Vanessa Wijngaarden

Grant Type

Hunt Postdoctoral Fellowship

Institutional Affiliation

Independent Scholar

Grant number

Gr. 10194

Approve Date

October 7, 2021

Project Title

Wijngaarden, Vanessa (Independent Scholar) "Multimodality, multivocality and a multitude of knowledges: Transformations in anthropology through reflexive dialogues between researcher, Maasai and tourists"

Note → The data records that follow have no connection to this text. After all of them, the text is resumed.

Crystal record: NaSrCoH6 (P3m1)

The starting structure is a calculated one from the Alexandria database (agm005098759).

We optimised the atoms and lattice with plane-wave HSE06 in our DFT code, keeping the symmetry. We then ran revTPSS (VASP) on the result. For comparison we relaxed it with r2SCAN (our DFT code) and the machine-learned potential SevenNet-l3i5.

Computing times, on virtual CPUs of a shared AMD EPYC server
Method | k-points | One run
HSE06 (our DFT code) | 6×6×6 | 42 s on 2 CPUs
HSE06 (VASP) | 4×4×4 | not given
r2SCAN (our DFT code) | 6×6×6 | 19 s on 1 CPU
revTPSS (VASP) | 6×6×6 | not given
HISS (our DFT code) | 4×4×4 | 43 s on 1 CPU
SevenNet-l3i5 | n/a | under 1 s on 1 CPU
PBEsol+DMFT (w2dynamics) | 8×8×8 | not given
One run is the wall time to compute the 9-atom cell from scratch, at fixed geometry with those k-points, plus any analysis of its bands, orbitals and charges, which differs between methods. Semilocal runs correct the energies, forces and stresses of HSE06 (VASP) and HISS (our DFT code) for a coarse k-mesh, and a single run's time leaves them out. DMFT's k-points and times are for primitive cells, which can have fewer atoms, and one run covers its bands and all the iterations of its loop.

The properties listed below are for a state with no moment on Co. A review of the runs doubts the band gap from HISS (our DFT code), as the k-points may have missed a band edge, or a crossing of bands.

Property | Method and value
Band gap (eV) | HSE06 gives 3.86, r2SCAN gives 2.26, revTPSS gives 1.98
Formation energy (eV/atom) | HSE06 gives −0.396, r2SCAN gives −0.410, SevenNet-l3i5 gives −0.266
Volume per atom (Å³) | HSE06 gives 10.33, r2SCAN gives 10.27, SevenNet-l3i5 gives 10.77
Harmonic-mean electron mass (m_e) | r2SCAN gives 1.227
Highest TO phonon at Γ (cm⁻¹) | SevenNet-l3i5 gives 1669

In HSE06 the gap is indirect; the valence edge is mainly H s and Co p; the conduction edge is mainly Co d. Dynamical mean-field theory (PBEsol+DMFT in w2dynamics; U = 7.3 eV and J = 0.88 eV on Co d) describes the paramagnet at 600 K. Such results depend on U and J, and a gap is typically 0.6 eV off. The paramagnet is an insulator, whose states are 95% Co d just below the gap and 38% just above. It has a gap of about 1.9 eV and no large unscreened d moment.

At 0 K, PBEsol in our DFT code finds no imaginary vibration at the zone centre, though SevenNet-l3i5 finds almost no stiffness against one strain.

The crystal is trigonal (P3m1). Its primitive cell in POSCAR format:
NaSrCoH6
1.0
4.8955 0 0
-2.4478 4.2396 0
0 0 4.4801
H Na Co Sr
6 1 1 1
Direct
0.5151 0.4849 0.986
0.5151 0.0302 0.986
0.9698 0.4849 0.986
0.8136 0.1864 0.3855
0.8136 0.6273 0.3855
0.3727 0.1864 0.3855
0 0 0.0066
0.6667 0.3333 0.1825
0.3333 0.6667 0.4865

Co has 6 H at 1.54 to 1.56 Å.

What role can anthropology play to increase multivocality in academia? Often Indigenous’ peoples, including Maasai I work with, consider cultural tourism and academic research visits almost impossible to distinguish. My research has evaluated the potential of a set of applied multimodal ethnographic techniques to shift positionalities, relationships and imageries with regard to perceived ‘others’ over distance, and contribute to a more symmetrical anthropology. Based on over a decade of reflexive and dialogical fieldwork with Dutch tourists and a Northern Tanzanian Kisongo Maasai community, it has interrogated the interactions between Indigenous, European and academic perspectives and knowledges by employing video-elicitations and dialogues through video-messaging. This has resulted in the award-winning ethnographic feature “Maasai Speak Back” and its accompanying reflexive ‘behind-the-scenes’ short film, which shows how the research and filming processes were negotiated and questioned by the involved participants and researcher. The proposed monograph forms a theoretical companion to these audio-visual outputs, addressing how practical applications of multimodal ethnography –in which the researcher is part of the data, and participants are part of the analysis– can be employed and developed to co-create knowledge with non-scholarly focused or non-reading (Indigenous) people. Evaluating its own approaches, it is a response to worldwide demands to decolonize academic theories and research methods in order to further cognitive justice and a plurality of knowledges in the academe.